Lake Urmia Showing Signs of Recovery

Iran’s largest inland body of water is showing signs of recovery following recent measures taken by the Urmia Lake Restoration Project.

Good rainfall combined with the opening of Boukan Dam and the merger of Zarrinehroud and Siminehroud rivers, whose waters were directed toward Lake Urmia, seem to have set the imperiled lake on path to recovery, IRNA reported.
“Over the past 10 days, water has covered about 700 square kilometers of the southern portion of lake,” said Hojjat Jabari, a deputy at the Department of Environment in West Azarbaijan Province. “Water depth in the region varies between 12 and 20 centimeters.”
Around 1,100 square kilometers of Lake Urmia is now filled with water.

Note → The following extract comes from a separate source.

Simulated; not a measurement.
{"fragment": "SiCl3OC(CH3)(CHC(CH3)(O))", "formula": "SiC5H7O2Cl3", "face": "CoSi₂(111)", "about": "Part of a network of reactions for the thermal atomic layer deposition of CoSi2 on itself. The slab was cut from the crystal at rev-vdW-DF2's lattice (a = 5.349 Å), and is 10.7 Å thick, with its lowest 50% of atoms held and Si outermost. In rev-vdW-DF2 it had the lowest surface energy of 18 endings of 9 low-index faces that aren't polar, each in its smallest cell, at chemical potentials midway between those of the film's equilibria with its two neighbouring solids. In rev-vdW-DF2's tests of this slab with Cl, CO and an adatom, a finer k-mesh than the energies' moved an energy of adsorption by up to 0.02 eV (1.6%), a wider cell (where the site was the same) by 0.01 eV (1.2%), and more held layers by 0.09 eV (7.5%), where the percentages are of those energies' mean size.", "method": "Plane-wave PAW DFT. rev-vdW-DF2 made the structures and vibrations, from starts that learned potentials proposed, and r²SCAN+rVV10, optB88-vdW and RPBE are single points on those structures. optB88-vdW is close kin to rev-vdW-DF2, so their agreement shows little, and RPBE has no dispersion, so it binds large fragments too weakly. A star marks what is adsorbed. Each fragment is alone in its cell on a clean face, where a film that grows is crowded and rough. Energies are electronic, with no zero-point energy unless they say so. The slab is Co48Si96, with its lowest 72 atoms held, in a cell of 1.49 nm² by 30 Å, with a dipole correction. Its k-mesh is 2×2 shifted for structures and 3×3 shifted for energies, which are extrapolated from a Gaussian smearing of 0.2 eV. Each energy had a search for lower electronic states. rev-vdW-DF2's also tested for a magnet, and the other methods have spin only where it found one. Free molecules and solids were relaxed in rev-vdW-DF2 too, in cells and meshes of their own, and each method has one cutoff for them and the slab. Atoms count as bonded within 1.22 times the sum of their covalent radii plus 0.1 Å, and hollows of different stacking aren't told apart.", "search": "The learned potential PET-MAD relaxed 112 starts, which were made by bringing the free molecule down onto the face, so a form that lies behind a barrier isn't among them. It then tried 96 changes to the lowest. Another learned potential relaxed 144 more starts. DFT relaxed 4 of the proposed structures.", "known_errors": ["Against 9 binding energies of H, O and small molecules on Ru, Rh and Ir, derived from measurements, the mean absolute error was 0.33 eV (29% of the mean size) in rev-vdW-DF2, 0.49 (43%) in r²SCAN+rVV10, 0.33 (29%) in optB88-vdW and 0.29 (25%) in RPBE. In rev-vdW-DF2, all of them were too strong. RPBE's error is mostly that of NH₃ and two alkanes, which it binds too weakly or not at all. In rev-vdW-DF2, 7 differences between them of over 0.2 eV (0.61 on average) were 25% off, and 100% had the right sign. So rev-vdW-DF2 missed our pass mark (0.2 eV and 25%, with differences under 50% off and 85% right in sign). Trends between faces are barely tested. No measured case had a halogen, a precursor or a large ligand, or was on Mo or a compound.", "A random 75 early fragments were searched again, about three times as hard and from another seed. In rev-vdW-DF2 that found a state over 0.1 eV lower (3% of a mean formation energy) in 6 of them, by at most 0.8 eV. The larger ones among them had had about 50 to 65 starts on PET-MAD, where later ones have 112."], "adsorption_energy_eV": {"reaction": "SiCl3OC(CH3)(CHC(CH3)(O))(g) → SiCl3OC(CH3)(CHC(CH3)(O))*", "rev-vdW-DF2": -1.24, "r²SCAN+rVV10": -1.58, "optB88-vdW": -1.31, "RPBE": 0.54, "range": "2.12 eV, 182% of their mean size (0.34 eV without RPBE)", "signs": "differ"}, "formation_energy_eV": {"reaction": "5 CH4(g) + 2 H2O(g) + SiH4(g) + 3 HCl(g) → SiCl3OC(CH3)(CHC(CH3)(O))* + 12 H2(g)", "rev-vdW-DF2": 1.26, "r²SCAN+rVV10": 1.46, "optB88-vdW": 0.97, "RPBE": 4.59, "range": "3.62 eV, 175% of their mean size (0.49 eV without RPBE)", "signs": "agree"}, "desorption": {"about": "Whole, by detailed balance with an ideal gas, assuming that every collision sticks with no barrier, on 15 sites a nm². It may react sooner. The adsorbate's atoms vibrate harmonically on a rigid slab, with imaginary modes and those under 50 cm⁻¹ raised to that, which understates the entropy of what is loosely bound.", "°C": [200, 300, 400], "rev-vdW-DF2_zero_point_change_on_adsorbing_eV": -0.0, "free_energy_of_adsorption_at_10_Pa_eV": {"rev-vdW-DF2": [0.29, 0.61, 0.92], "r²SCAN+rVV10": [-0.04, 0.28, 0.59], "optB88-vdW": [0.23, 0.55, 0.86]}, "log10_rate_constant_per_s": {"rev-vdW-DF2": [6.8, 9.1, 10.6], "r²SCAN+rVV10": [3.3, 6.1, 8.1], "optB88-vdW": [6.2, 8.5, 10.1], "range": [3.5, 3.0, 2.5]}, "unbound_at_this_structure_or_too_weakly_bound_for_a_rate_in": ["RPBE"]}, "in_rev-vdW-DF2": {"bonded": "O to 1 Si; C to 1 Co and 1 Si; C to 1 Si", "bonds_to_the_slab_Å": {"O6–Si(s)": [1.74], "C7–Co(s)": [2.25], "C7–Si(s)": [2.42], "C9–Si(s)": [1.98]}, "own_bonds_Å": {"C1–C5": 1.49, "C5–O6": 1.37, "C5–C7": 1.4, "C7–C9": 1.5, "C9–C10": 1.52, "C9–O14": 1.43, "O14–Si15": 1.62, "Si15–Cl16": 2.04, "Si15–Cl17": 2.05, "Si15–Cl18": 2.04}, "bader_charge_e": -1.31, "bader_charges_e": {"C1": 0.03, "C5": 0.51, "O6": -1.3, "C7": -0.16, "C9": -0.02, "C10": 0.01, "O14": -1.37, "Si15": 2.97, "Cl16": -0.73, "Cl17": -0.73, "Cl18": -0.74}, "work_function_eV": {"clean": 5.15, "with_it": 4.75}, "d_band_centre_of_the_bonded_atoms_when_clean_eV": -1.25, "largest_move_of_a_slab_atom_Å": 0.29, "wavenumbers_cm-1": "24 29 36 71 89 96 104 122 142 162 175 183 217 228 250 261 270 296 310 348 419 429 460 528 570 588 596 643 685 808 890 957 971 989 1005 1035 1081 1165 1178 1310 1352 1355 1400 1415 1427 1436 1476 2929 2932 2981 2992 3003 3020 3071", "poses_and_their_eV_above_it_on_the_structures_mesh": [["O to 1 Si; C to 1 Co and 1 Si; C to 1 Si", 0.0], ["O to 1 Si; C to 1 Co; C to 1 Si", 0.07]], "structure_Å": "C1 0.00 0.00 2.84; H2 1.02 0.21 2.49; H3 -0.57 0.93 2.92; H4 0.08 -0.45 3.85; C5 -0.66 -1.01 1.96; O6 0.13 -2.10 1.71; C7 -2.01 -1.16 1.64; H8 -2.30 -2.20 1.49; C9 -3.23 -0.34 1.96; C10 -4.20 -1.03 2.90; H11 -3.77 -1.14 3.91; H12 -4.44 -2.03 2.52; H13 -5.15 -0.47 2.97; O14 -2.88 0.99 2.37; Si15 -3.42 2.01 3.50; Cl16 -2.29 3.69 3.32; Cl17 -3.14 1.26 5.39; Cl18 -5.40 2.49 3.29; Si(s) -0.07 -2.48 0.03; Co(s) -1.32 -0.53 -0.40; Si(s) -3.67 -0.41 0.04"}, "doubts": [], "run_times": ["a search for a fragment's poses with the learned potential PET-MAD (162 atoms): 2,058 s on 16 vCPUs (AMD EPYC).", "relaxations with a learned potential, and not DFT (162 atoms): 20 s on one shared H100.", "rev-vdW-DF2 relaxation of a slab, 5 runs (144 to 162 atoms): 66 to 486 s each on 16 vCPUs (AMD EPYC).", "rev-vdW-DF2 single point on a slab, with a search for lower electronic states, 2 runs (144 atoms): 41 to 635 s each on 16 vCPUs (AMD EPYC).", "r²SCAN+rVV10 single point on a slab, with a search for lower electronic states, 2 runs (144 to 162 atoms): 256 to 431 s each on 16 vCPUs (AMD EPYC).", "optB88-vdW single point on a slab, with a search for lower electronic states, 2 runs (144 to 162 atoms): 76 to 169 s each on 16 vCPUs (AMD EPYC).", "RPBE single point on a slab, with a search for lower electronic states, 2 runs (144 to 162 atoms): 65 to 117 s each on 16 vCPUs (AMD EPYC).", "a run of the DFT code that needed more memory, 2 runs (162 atoms): 910 to 930 s each on 16 vCPUs (AMD EPYC).", "rev-vdW-DF2 single point on a slab, with a search for lower electronic states, 2 runs (162 atoms): 415 to 555 s each on 32 vCPUs (Intel Xeon).", "rev-vdW-DF2 force constants of an adsorbate by finite differences in the DFT code, 3 runs (162 atoms): 1,463 to 1,667 s each on 16 vCPUs (AMD EPYC)."]}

Some 4.5 trillion rials ($135 million) were spent on the lake between January and March and the government has earmarked 19.5 trillion rials ($584 million) for the project during the current Iranian year (started March 21),
The ULRP was established shortly after President Hassan Rouhani took office in 2013. The first two years of the restoration program is focused on stabilizing the lake and ensuring no more water is lost
According to Isa Kalantari, the director of the program and a former agriculture minister, the impact of the program will be seen by 2019, while efforts to revive the embattled Lake Urmia will pay off by 2023.
In August, it was announced that the government would purchase the water rights of farmers around the lake. The scheme, which is to be implemented over five years, aims to purchase 40% of irrigation waters used by farmers.
According to Kalantari, the plan will not impact farmers’ crop output, adding that with the implementation of modern, efficient technology “[farmers] will be able to produce the same volumes but with 40% less water.”
Furthermore, the government issued a directive earlier this year banning all agricultural development projects in the immediate vicinity of the lake.
Today, the lake contains only 5% of the amount of water it held 20 years ago. Experts say if the lake dries up, it will affect all life over a 100-kilometer radius, even forcing residents of a metropolis like Tabriz to find a dwelling place elsewhere.